Positive disclination in a thin elastic sheet with boundary

TL;DR

This paper investigates how a positive disclination affects the shape and stress of a finite elastic sheet, revealing deviations from ideal cone behavior due to elasticity and boundary conditions, with implications for buckling and curvature.

Contribution

It provides rigorous analytical and numerical analysis of disclination-induced deformations in finite elastic sheets, highlighting the effects of extensibility and boundary conditions.

Findings

Gaussian curvature is non-localized and negative away from the defect with elasticity.

Stress fields lack Dirac singularity when extensibility is considered.

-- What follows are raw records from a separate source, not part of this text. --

r²SCAN predicts that W$_2$Ir$_2$C (P6$_3$/mmc) has a G of 183 GPa and a Young's modulus E of 467 GPa.
r²SCAN predicts that TiNbCN (P4/mmm) has a G of 205 GPa and a Young's modulus E of 502 GPa. Experiment gives TiNbCN (alloy, Fm-3m) a Young's modulus of 460 GPa (sound velocity).
r²SCAN predicts that Sr$_3$Al$_2$F$_{12}$ (Ia$\bar{3}$d) has a G of 26 GPa and a Young's modulus E of 67 GPa.
r²SCAN gives Ti$_2$TcBe (P4/mmm) a G of 77 GPa and a Young's modulus E of 197 GPa.
r²SCAN gives La$_2$Sc$_2$Sn$_2$O (I4/mmm) a G of 45 GPa and a Young's modulus E of 113 GPa.
r²SCAN predicts that Mo7Ti2KS18 (P-6m2, No. 187) has a G of 16 GPa and a Young's modulus E of 39 GPa.
r²SCAN predicts that Ac$_2$Si$_2$S$_7$ (P$\bar{1}$) has a G of 23 GPa and a Young's modulus E of 59 GPa.
r²SCAN gives HfFeAl (Imma) a G of 95 GPa and a Young's modulus E of 232 GPa.
r2SCAN+rVV10 predicts that Mg$_2$SiS$_4$ (Fd$\bar{3}$m) has a G of 48 GPa and a Young's modulus E of 121 GPa.
r2SCAN+rVV10 gives 2H-molybdenum sulfoselenide (P6$_3$mc) a G of 38 GPa and a Young's modulus E of 92 GPa.
r²SCAN gives CaMo$_2$As$_2$ (P$\bar{6}$m2) a G of 21 GPa and a Young's modulus E of 57 GPa.
r²SCAN gives ScGeS (P4/nmm) a G of 56 GPa and a Young's modulus E of 140 GPa.
r²SCAN gives Al3BiTe6 (P-31c, No. 163) a G of 6 GPa and a Young's modulus E of 14 GPa.
r²SCAN gives antifluorite dicalcium germanide a G of 27 GPa and a Young's modulus E of 66 GPa.
r²SCAN gives CoNi$_2$B (Pnma) a G of 89 GPa and a Young's modulus E of 237 GPa.
r²SCAN gives SnB$_3$O$_6$ (Pa$\bar{3}$) a G of 9 GPa and a Young's modulus E of 20 GPa.
r²SCAN gives LiCaAlN2 (P21/c) a G of 99 GPa and a Young's modulus E of 232 GPa.
r²SCAN predicts that Mg$_2$Sn$_3$O$_8$ (P6$_3$mc) has a G of 63 GPa and a Young's modulus E of 163 GPa.
r²SCAN predicts that HgBeF$_4$ (Pmn2$_1$) has a G of 19 GPa and a Young's modulus E of 52 GPa.
r2SCAN+rVV10 predicts that Cu$_4$Sn$_3$Sb (P6$_3$/mmc) has a G of 39 GPa and a Young's modulus E of 103 GPa.
r2SCAN+rVV10 predicts that K$_2$MgSiS$_4$ (P4/nbm) has a G of 18 GPa and a Young's modulus E of 45 GPa.
r²SCAN predicts that PaNi$_5$ (P6/mmm) has a G of 79 GPa and a Young's modulus E of 209 GPa.
r²SCAN predicts that Cu2Zr7O16 (Fddd) has a G of 35 GPa and a Young's modulus E of 99 GPa.
r²SCAN predicts that K$_4$Pd$_3$S$_2$ (P$\bar{3}$m1) has a G of 14 GPa and a Young's modulus E of 36 GPa.
r²SCAN gives BaPd$_2$P$_2$ (P4/mmm) a G of 34 GPa and a Young's modulus E of 86 GPa.
PBEsol gives YCoGa (Pnma) a G of 47 GPa and a Young's modulus E of 123 GPa.
r²SCAN predicts that Ru$_5$Os$_3$PdPt (R3m) has a G of 169 GPa and a Young's modulus E of 432 GPa.
r²SCAN gives AgBi$_8$Sc$_7$(BO$_3$)$_{16}$ (P$\bar{1}$) a G of 59 GPa and a Young's modulus E of 156 GPa.
r2SCAN+U gives Ag$_8$Mn$_7$HfF$_{48}$ (P$\bar{1}$) a G of 16 GPa and a Young's modulus E of 42 GPa.
r²SCAN predicts that KGdHfO4 (P-421m) has a G of 46 GPa and a Young's modulus E of 119 GPa.
PBEsol gives calcite-type ScBO3 (R-3c) a G of 81 GPa and a Young's modulus E of 210 GPa.
r2SCAN+U predicts that Mg$_8$Mo$_{16}$O$_{31}$N (P1) has a G of 45 GPa and a Young's modulus E of 124 GPa.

First-principles data

r2SCAN+rVV10 gives Ca3SbI3 in I4132 a bulk modulus of 23 GPa.
r2SCAN meta-GGA gives PrCuAl₃ in I4mm, No. 107 (remark: 4f moments left out) a net moment of 0.00 μB/atom.
r2SCAN+rVV10 with HSE06 band edges predicts that Fm3̄m AgBr(100) covered by F4̄3m AlSb(100) has a valence offset (film less substrate) of 0.779 eV and a conduction offset (film less substrate) of 0.389 eV.
r2SCAN with HSE06 band edges predicts that Pd on InAlAs2(110) (remark: this method failed a lab check: a barrier's change between two contacts on one III–V crystal; this method failed a lab check: a barrier's change between two nitrides or other such compounds on Si or Ge) has an electron barrier of 0.626 eV and a hole barrier of 0.734 eV.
Simulation summary

Na₂Cu₂US₄ in C2/m; r2SCAN meta-GGA; unsigned on-site spin magnetic moment (U, w/ SOC): 1.78 μB
rhombohedral K<sub>2</sub>HgUCl<sub>6</sub> in R3, #146; r2SCAN+U; unsigned on-site spin magnetic moment (U, w/ SOC): 1.75 μB; net spin magnetisation including spin-orbit coupling: 1.89 μB per formula unit
orthorhombic niobium ditelluride in Fmm2, #42; r2SCAN+rVV10; unsigned on-site spin magnetic moment (Nb, w/ SOC): 0.60 μB; net spin magnetisation including spin-orbit coupling: 0.86 μB per formula unit
orthorhombic CoNi<sub>4</sub>Pt in Imma, #74; r2SCAN meta-GGA; unsigned on-site spin magnetic moment (Co, w/ SOC): 2.05 μB; unsigned on-site spin magnetic moment (Ni, w/ SOC): 0.79 μB; unsigned on-site spin magnetic moment (Pt, w/ SOC): 0.28 μB; net spin magnetisation including spin-orbit coupling: 5.10 μB per formula unit
YbMnIrGe2 in I-4m2; r2SCAN meta-GGA; unsigned on-site spin magnetic moment (Mn, w/ SOC): 3.43 μB; net spin magnetisation including spin-orbit coupling: 0.07 μB per formula unit
Ba3ZrOs2O9 in P63/mmc; r2SCAN meta-GGA; unsigned on-site spin magnetic moment (Os, w/ SOC): 0.56 μB
La2NiPaS5 in Cmc21; r2SCAN meta-GGA; unsigned on-site spin magnetic moment (Pa, w/ SOC): 0.50 μB
tetragonal CrCu<sub>3</sub>Au<sub>12</sub> in P4/mmm, #123; r2SCAN meta-GGA; unsigned on-site spin magnetic moment (Cr, w/ SOC): 3.86 μB; net spin magnetisation including spin-orbit coupling: 4.53 μB per formula unit
tetragonal V<sub>2</sub>PdPt in P4/mmm, #123; r2SCAN meta-GGA; unsigned on-site spin magnetic moment (V, w/ SOC): 1.22 μB
NaPtTeO₆ in P-31c; r2SCAN meta-GGA; unsigned on-site spin magnetic moment (Pt, w/ SOC): 0.24 μB; net spin magnetisation including spin-orbit coupling: 0.83 μB per formula unit
Ti3V3Sn2 in R32; r2SCAN meta-GGA; unsigned on-site spin magnetic moment (V, w/ SOC): 1.52 μB
tetragonal CrIrPd<sub>2</sub> in P4/mmm, #123; r2SCAN meta-GGA; unsigned on-site spin magnetic moment (Cr, w/ SOC): 3.18 μB
LaCo2PaO6 in R-3; r2SCAN+U; unsigned on-site spin magnetic moment (Co, w/ SOC): 2.56 μB
monoclinic K<sub>3</sub>AgNp<sub>2</sub>Se<sub>6</sub> in C2/m, #12; r2SCAN+rVV10; unsigned on-site spin magnetic moment (Np, w/ SOC): 2.89 μB
tetragonal WMnRh<sub>2</sub> in I4/mmm, #139; r2SCAN meta-GGA; unsigned on-site spin magnetic moment (Mn, w/ SOC): 3.55 μB
triclinic Sr<sub>3</sub>LaMn<sub>2</sub>W<sub>2</sub>O<sub>12</sub> in P1, #1; r2SCAN+U; unsigned on-site spin magnetic moment (Mn, w/ SOC): 4.15 μB
rhombohedral HgMnCl<sub>6</sub> in R-3m, #166; r2SCAN+U+rVV10; unsigned on-site spin magnetic moment (Mn, w/ SOC): 3.20 μB
monoclinic Rb<sub>2</sub>CoPt<sub>2</sub>Se<sub>4</sub> in C2/m, #12; r2SCAN+rVV10; unsigned on-site spin magnetic moment (Co, w/ SOC): 1.11 μB
rhombohedral WMo<sub>3</sub>Fe<sub>8</sub> in R3m, #160; r2SCAN meta-GGA; unsigned on-site spin magnetic moment (Fe, w/ SOC): 2.62 μB; net spin magnetisation including spin-orbit coupling: 20.59 μB per formula unit
NaPuMo2O8 in I-4; r2SCAN+U; unsigned on-site spin magnetic moment (Pu, w/ SOC): 4.28 μB; net spin magnetisation including spin-orbit coupling: 4.84 μB per formula unit
trigonal Am<sub>2</sub>O<sub>2</sub>S in P-3m1, #164; r2SCAN meta-GGA; unsigned on-site spin magnetic moment (Am, w/ SOC): 5.24 μB; net spin magnetisation including spin-orbit coupling: 11.67 μB per formula unit
monoclinic PbIn<sub>2</sub>PaCl<sub>8</sub> in P2/m, #10; r2SCAN+rVV10; unsigned on-site spin magnetic moment (Pa, w/ SOC): 0.85 μB; net spin magnetisation including spin-orbit coupling: 0.93 μB per formula unit
Rb3Sc2NpS6 in C2/m; r2SCAN+rVV10; unsigned on-site spin magnetic moment (Np, w/ SOC): 3.42 μB
trigonal LiInPaCl<sub>6</sub> in P-31c, #163; r2SCAN+rVV10; unsigned on-site spin magnetic moment (Pa, w/ SOC): 0.86 μB; net spin magnetisation including spin-orbit coupling: 0.93 μB per formula unit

Increasing Young's modulus leads to development of Dirac singularities in curvature and stress.

Abstract

An isolated positive wedge disclination deforms an initially flat elastic sheet into a perfect cone when the sheet is of infinite extent and is elastically inextensible. The latter requires the elastic stretching strains to be vanishingly small. In this paper, rigorous analytical and numerical results are obtained for the disclination induced deformed shape and stress field of a bounded F{\"o}ppl-von K{\'a}rm{\'a}n elastic sheet with finite extensibility, while emphasising the deviations from the perfect cone solution. In particular, the Gaussian curvature field is no longer localised as a Dirac singularity at the defect location whenever elastic extensibility is allowed and is necessarily negative in large regions away from the defect. The stress field, similarly, has no Dirac singularity in the presence of elastic extensibility. However, with increasing Young's modulus of the sheet, while keeping the bending modulus and the domain size fixed, both of these fields tend to develop a Dirac singularity. Noticeably, in this limiting behaviour, inextensibility eludes the bounded elastic sheet due to persisting regions of non-trivial Gaussian curvature away from the defect. Other results in the paper include studying the effect of specific boundary conditions (free, simply supported, or partially clamped) on the Gaussian curvature field away from the defect and on the buckling transition from the flat to a conical solution.